WORK REQUIRED
All that is wanted is the exact text of each line from the one with "cesium silver magnesium" to the close of the listing, ends included.
■ ■ ■ ■
Calculated properties

crystal	space group	case	functional	remark	result	experimental value
ScGe2SbS5	Cm, no. 8	-	GGA-PBEsol	-	mean atomic volume 21.6 Å³ per atom	-
cesium silver magnesium telluride (CsAgMgTe2)	I-4m2, no. 119	uniaxially strained by +1.5% along [100]	PBEsol+D3(BJ)-ATM	-	εs 10.1	-
lutetium gallium aluminum sulfide (LuGaAl2S6)	R3m, no. 160	-	r²SCAN+D3(BJ)-ATM	doubtful: it includes the strain energy of another functional's geometry	heat of formation -1.43 eV/atom	-
antifluorite dicalcium silicide	-	uniaxially strained by +1.5% along [001]	WC	-	calculated electronic band gap 0.75 eV	unstrained Ca2Si (Pnma): band gap = 0.9 eV (298 K, from conductivity slope or optical absorption edge, not stated which)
■ ■ ■ ■
RESPONSE BOX
cesium silver magnesium telluride (CsAgMgTe2)	I-4m2, no. 119	uniaxially strained by +1.5% along [100]	PBEsol+D3(BJ)-ATM	-	εs 10.1	-
lutetium gallium aluminum sulfide (LuGaAl2S6)	R3m, no. 160	-	r²SCAN+D3(BJ)-ATM	doubtful: it includes the strain energy of another functional's geometry	heat of formation -1.43 eV/atom	-
antifluorite dicalcium silicide	-	uniaxially strained by +1.5% along [001]	WC	-	calculated electronic band gap 0.75 eV	unstrained Ca2Si (Pnma): band gap = 0.9 eV (298 K, from conductivity slope or optical absorption edge, not stated which)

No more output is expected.